Toronto Feature: Little Italy

This article is from our Toronto Feature series. Features from past programs are not updated.

This content is from a series created in partnership with Museum Services of the City of Toronto and Heritage Toronto. We gratefully acknowledge funding from the Ontario Ministry of Tourism, Culture and Sport, and the Department of Canadian Heritage.

 Johnny Lombardi Way
Broadcaster and businessman Johnny Lombardi poses on Johnny Lombardi Way, a segment of College Street between Clinton and Grace Streets, c 1990s (courtesy CHIN Radio).
Record Store
Johnny Lombardi Italian Records on College Street, 2012 (photo James Marsh).
Johnny Lombardi Italian Records
Johnny Lombardi Italian Records, circa 1960s (City of Toronto Archives/Fonds 1257, Series 1057, Item 472).

Toronto Feature: Little Italy

"'Mayor of Little Italy ' Opens Supermarket"

Johnny Lombardi opened a grocery store after he returned from service in the Second World War. But it was in advertising the store that he was inspired to his real passion: broadcasting. His CHIN radio and television stations would eventually produce programs in 32 languages; Lombardi not only pioneered multilingual radio, he helped pioneer multiculturalism years before it became official policy.

Lombardi was born in Toronto's Little Italy (see Toronto). During the 1930s, he was lead trumpet in the popular Benny Palmer Orchestra. He joined the army in 1942, reached sergeant and participated in the D-Day invasion. He also entertained troops.

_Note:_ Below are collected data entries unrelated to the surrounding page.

## tetragonal O4 S1 Zn1 (I-4)
r2SCAN+U, scaled to measurement results
E_em(Mn²⁺) from r²SCAN+U: 2.21 eV

## trigonal Mg1 O6 Sn1 Te1 (P-31c)
r2SCAN+U, scaled to measurement results
E_em(Mn²⁺) from r²SCAN+U: 2.16 eV

## orthorhombic thallium calcium bromide TlCaBr3 (Pnma)
r2SCAN+U, scaled to measurement results
E_em(Mn²⁺) from r²SCAN+U: 2.16 eV

## BaZn2O3 (Immm)
r2SCAN+U, scaled to measurement results
E_em(Mn²⁺) from r²SCAN+U: 1.65 eV

## cubic calcium yttrium oxide CaY2O4 (Fd-3m)
r2SCAN+U, scaled to measurement results
E_em(Mn²⁺) from r²SCAN+U: 2.72 eV

## monoclinic magnesium cadmium sulfide Mg5CdS6 (C2/m)
r2SCAN+U, scaled to measurement results
E_em(Mn²⁺) from r²SCAN+U: 1.84 eV

## trigonal cadmium zirconium bromide CdZrBr6 (P-31c)
r2SCAN+U, scaled to measurement results
E_em(Mn²⁺) from r²SCAN+U: 1.90 eV

## petedunnite (CaZnSi2O6) (C2/c)
r2SCAN+U, scaled to measurement results
E_em(Mn²⁺) from r²SCAN+U: 1.82 eV

## CaNb2O6 (Pbcn)
r2SCAN+U, scaled to measurement results
E_em(Mn²⁺) from r²SCAN+U: 1.98 eV

## CdC4N2H10Cl4F6 (C2/c)
r2SCAN+U, scaled to measurement results
E_em(Mn²⁺) from r²SCAN+U: 2.01 eV

## monoclinic Ca1 La1 Mg1 O6 Ta1 (Pc)
r2SCAN+U, scaled to measurement results
E_em(Mn²⁺) from r²SCAN+U: 1.59 eV

## rhombohedral Mg3 O6 Te1 (R3)
r2SCAN+U, scaled to measurement results
E_em(Mn²⁺) from r²SCAN+U: 1.82 eV

## cubic magnesium oxide MgO (Fm-3m)
r2SCAN+U, scaled to measurement results
E_em(Mn²⁺) from r²SCAN+U: 1.66 eV

## orthorhombic ZnSiN2 (Pna2_1)
r2SCAN+U, scaled to measurement results
E_em(Mn²⁺) from r²SCAN+U: 2.17 eV

## MgCdSeS (Pna21)
r2SCAN+U, scaled to measurement results
E_em(Mn²⁺) from r²SCAN+U: 2.27 eV

## B1 MgSe
r2SCAN+U, scaled to measurement results
E_em(Mn²⁺) from r²SCAN+U: 1.93 eV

In 1946, he opened Lombardi's Supermarket on College Street and became known as the "unofficial mayor of Little Italy." He launched CHIN Radio in 1966, followed by CHIN FM in 1967. The stations' identity, he explained, was based on "C is for Canada, H for happiness, I and N for international."

Besides his radio fame, Lombardi was known for his television program and, infamously, for the CHIN picnic bikini contests at the CNE. He may have seemed all fun in his baseball cap and ready smile, but he was taken seriously. He received the Order of Canada in 1981 and officially represented Canada at the D-Day commemorations in 1964. On his death in 2002 he was praised for his role in transforming urban society in post-war southern Ontario into one truly inclusive of diversity.